Viewers obsessive about spoiler alerts will be thwarted by the very title of “Fire Will Come”: You know exactly what climax is coming in Oliver Laxe’s rustically beautiful rural parable, but its dreamy, mesmeric power lies in the waiting. An exactingly paced slow burn before it becomes, well, a very fast one, this second feature from the Franco-Spanish filmmaker confirms all the poised formal promise of “You Are All Captains” and “Mimosas,” while bringing greater depth and generosity of human observation to his rich, abundant mood-harvesting. Following the daily travails of a convicted pyromaniac as he attempts to resettle in his family farmstead, “Fire Will Come” may have limited commercial potential, but its appearance in Cannes’ Un Certain Regard sidebar — where it deservedly won the runner-up Jury Prize, following “Mimosas'” 2016 Critics’ Week triumph — represents another step toward major auteur status for its unobtrusively gifted helmer.

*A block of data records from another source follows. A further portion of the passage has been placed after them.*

DFT results

Compound & Space group & Case & experiment & Method & V/N [Å³/atom] \\
\hline
InGeTe$_{2}$ & R$\bar{3}$m, No. 166 & uniaxial strain ∥ [1$\bar{1}$00]: -1% & - & DFT (LDA) & 27.0 \\
MgScAu$_{2}$ & P4/mmm, No. 123 & - & - & PET-MAD-S 1.6 (machine-learned potential) & 18.8 \\
ordered WS$_{0.75}$Se$_{1.25}$ & P3m1, No. 156 & - & - & SCAN+rVV10 & 19.6 \\
InAl$_{2}$As$_{2}$P & Cm, No. 8 & - & - & DFT (PBEsol) & 23.6 \\
Sn$_{5}$Si$_{2}$C & Cmm2, No. 35 & - & - & HSEsol & 24.6 \\
Li$_{2}$CdSnSeSTe$_{2}$ & Cm, No. 8 & - & - & PET-MAD-S 1.6 (machine-learned potential) & 28.4 \\
AgI$_{3}$ & R$\bar{3}$m, No. 166 & - & - & DFT (LDA) & 35.9 \\
RbNaS & P4/nmm & - & volume = 27.78 Å³/atom (diffraction) & MS0 & 27.8 \\
GaAl$_{4}$PAs$_{4}$ & Imm2, No. 44 & at a pressure of 1.5 GPa & - & optB86b-vdW & 22.2 \\
CdPb$_{5}$Se$_{6}$ & C2/m, No. 12 & - & - & MACE-MPA-0 (machine-learned potential) & 29.1 \\
Y$_{2}$SeS$_{2}$ & C2/c, No. 15 & - & - & DFT (r2SCAN) & 27.2 \\
CaPdAgGa & R3m & - & - & r²SCAN+SOC & 20.9 \\
Zn$_{2}$Sn$_{2}$Sb$_{3}$P & C2, No. 5 & - & - & DFT (r2SCAN) & 29.0 \\
ZrSc$_{2}$Pt$_{3}$Pd$_{3}$In$_{3}$ & Imm2, No. 44 & +2% (100) biaxial strain & - & HISS & 17.9 \\
Ag$_{3}$TlBi$_{2}$O$_{6}$ & C2/m, No. 12 & - & - & DFT (PBEsol) & 17.4 \\
ZrTa2PdZn2 & I4mm & - & - & hybrid DFT (HSE06) & 17.0 \\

Simulation summary

At the optB86b-vdW on r2SCAN geometries level, vacancy-mediated Ni diffusion in tetragonal MoSi2 (I4/mmm) (substitutional on the Mo site, paired with V_Mo) (remark: not checked against measurements; may not be converged with the cell's size) shows a solute-vacancy binding energy (positive if they attract) of 0.23 eV.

Simulation summary

r²SCAN+SOC run on GaAl3N2P2 in P3m1 finished: energy of formation = -0.63 eV/atom
rSCAN run on Ti2Hf2CN3 in Imm2, No. 44 (remark: doubtful: it includes the strain energy of another functional's geometry) finished: energy of formation = -1.79 eV/atom
PET-OMAD-S (machine-learned potential) run on Ge2MgS2Te in P3m1 finished: energy of formation = -0.50 eV/atom
GGA-PBEsol run on yttrium oxytelluride in P-3m1, No. 164 finished: energy of formation = -2.96 eV/atom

Simulation summary

We ran r²SCAN on RhNbGe (space group No. 216) and found that its hole conductivity effective mass (directional harmonic mean) is 0.427 mₑ.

Calculated properties

With WC, we obtain for VF2 in P42/mnm a net magnetic moment μ of 1.00 Bohr magnetons per atom.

According to HSE, K3Al2V3O12 (space group Ia-3d) has a theoretical bandgap energy of 4.87 eV.
According to r²SCAN, La4OsI4 (space group C2/c) has a theoretical bandgap energy of 0.48 eV.
At the r²SCAN level, MgLi4Sb2 (space group R3m, No. 160) shows a theoretical bandgap energy of 1.21 eV.
At the HSE level, TaScS4 (space group P2/c, No. 13) shows a theoretical bandgap energy of 1.58 eV.
Measurements on In2ZnTe4 (I-4) find a band gap of 1.4 eV (indirect, photoconductivity). According to DD-r2SCANH with spin-orbit coupling, defect chalcopyrite In2ZnTe4 has a theoretical bandgap energy of 1.64 eV.
At the GW (G0W0@r2SCAN) level, GaSbO4 (space group Cmmm, No. 65) (start: r²SCAN) shows a theoretical bandgap energy of 3.64 eV.
According to r2SCAN+rVV10, CrSeI (space group F-43m, No. 216) has a theoretical bandgap energy of 1.04 eV.
According to HSE, K6ZnS4 (space group P63mc) has a theoretical bandgap energy of 3.00 eV.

Computed values

Be₂Cl₆Mg (space group C2) by r2SCAN+rVV10 -> energy above the lowest-energy combination of other phases 48 meV/atom
Ca₂O₅W (space group C2/c) by r2SCAN -> energy above the lowest-energy combination of other phases 42 meV/atom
Q: What does PET-MAD-S 1.6+D3(BJ) (machine-learned potential) give for rhombohedral AuBa2P (space group R-3m, #166)?
A: The formation energy is -1.04 eV per atom.

Q: What does vdW-DF2 give for Cs2AuI (space group R-3m)?
A: The volume is 56.6 Å³ per atom.

Q: What does GGA-PBEsol give for tetragonal La2Mg2Pd (space group I4/mmm, #139)?
A: The formation energy is -0.31 eV per atom.

Task: estimate the GGA-PBEsol result for cubic Na3Sb (space group Fm-3m, #225) ((001) in-plane biaxial strain of +2.25%, no out-of-plane cell relaxation).
Answer: energy relative to the unstrained cell 3.622 meV/atom and mean in-plane stress, positive in tension 0.955 GPa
Computed values

DFT (r2SCAN) gives Zn5Au5Nd2 (Pmmm) a V/N of 18.9 Å^3/atom.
rev-vdW-DF2 predicts that rhombohedral HfZr₂S₃Se₃ (R3) has a hole mass (harmonic mean over directions) of 0.291 m_e.

r2SCAN+D3(BJ) gives triclinic ICl₃ (P1̄) (P = 1 GPa) a hole mass (harmonic mean over directions) of 1.988 m_e.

Though the documentary underpinnings of Laxe’s previous work remain — once more, he favors non-professional actors in their own environs — “Fire Will Come” is the least experimental and most straightforwardly narrative of his features to date, bearing grassy traces of the Taviani brothers’ simplest works in its organic minimalism. While his first two features shared a Moroccan milieu, “Fire Will Come” takes the French-born, internationally raised director to his parents’ homeland of Galicia: an autonomous region of north-west Spain, its verdant, mountainous landscape minimally troubled by modernity. Laxe films it with the warm, intimate sense of place and community you might expect given his first-hand connection, though the faintly haunted, questioning quality of his previous cultural explorations remains. That’s fitting, given that the film’s protagonist is something of an alien in his own backyard.
An uncanny note is struck in the opening images, as the camera drifts impassively over a misted forest at night, while a discordant, rumbling ripple gradually disrupts the foliage. Magnificent eucalyptus trees begin falling like dominoes, seemingly by strange force of nature, until a bulldozer is revealed as the culprit. Man and land are at odds from the outset, though we’re reminded that the felled eucalypti are themselves aggressive non-indigenous invaders of the territory. They don’t quite belong, and neither does Amador (Amador Arias), even if Galicia is his birthplace: Coming back to his native village after two years in prison for arson, he wears the gaunt expression of a man condemned, not released.
We learn he was jailed for setting a fire that blazed through an entire local hillside, but Laxe and Santiago Fillol’s spare, bony script is slow to dole out details and circumstances, while Amador himself is far from a forthcoming protagonist. It’s through very gradual observation that we assemble his damaged interior life: In particular, his near-silent interactions with his frail, elderly mother Benedicta (Benedicta Sanchez) point to a lifetime of hard labor and tough love. It’s to her scraggly, three-cow farm that he returns, and the two live peaceably hand-to-mouth, but it’s a spartan, emotionally famished existence. Amador’s criminal past may be something of a mystery, but it’s not at all difficult to see how he became such a reticent introvert.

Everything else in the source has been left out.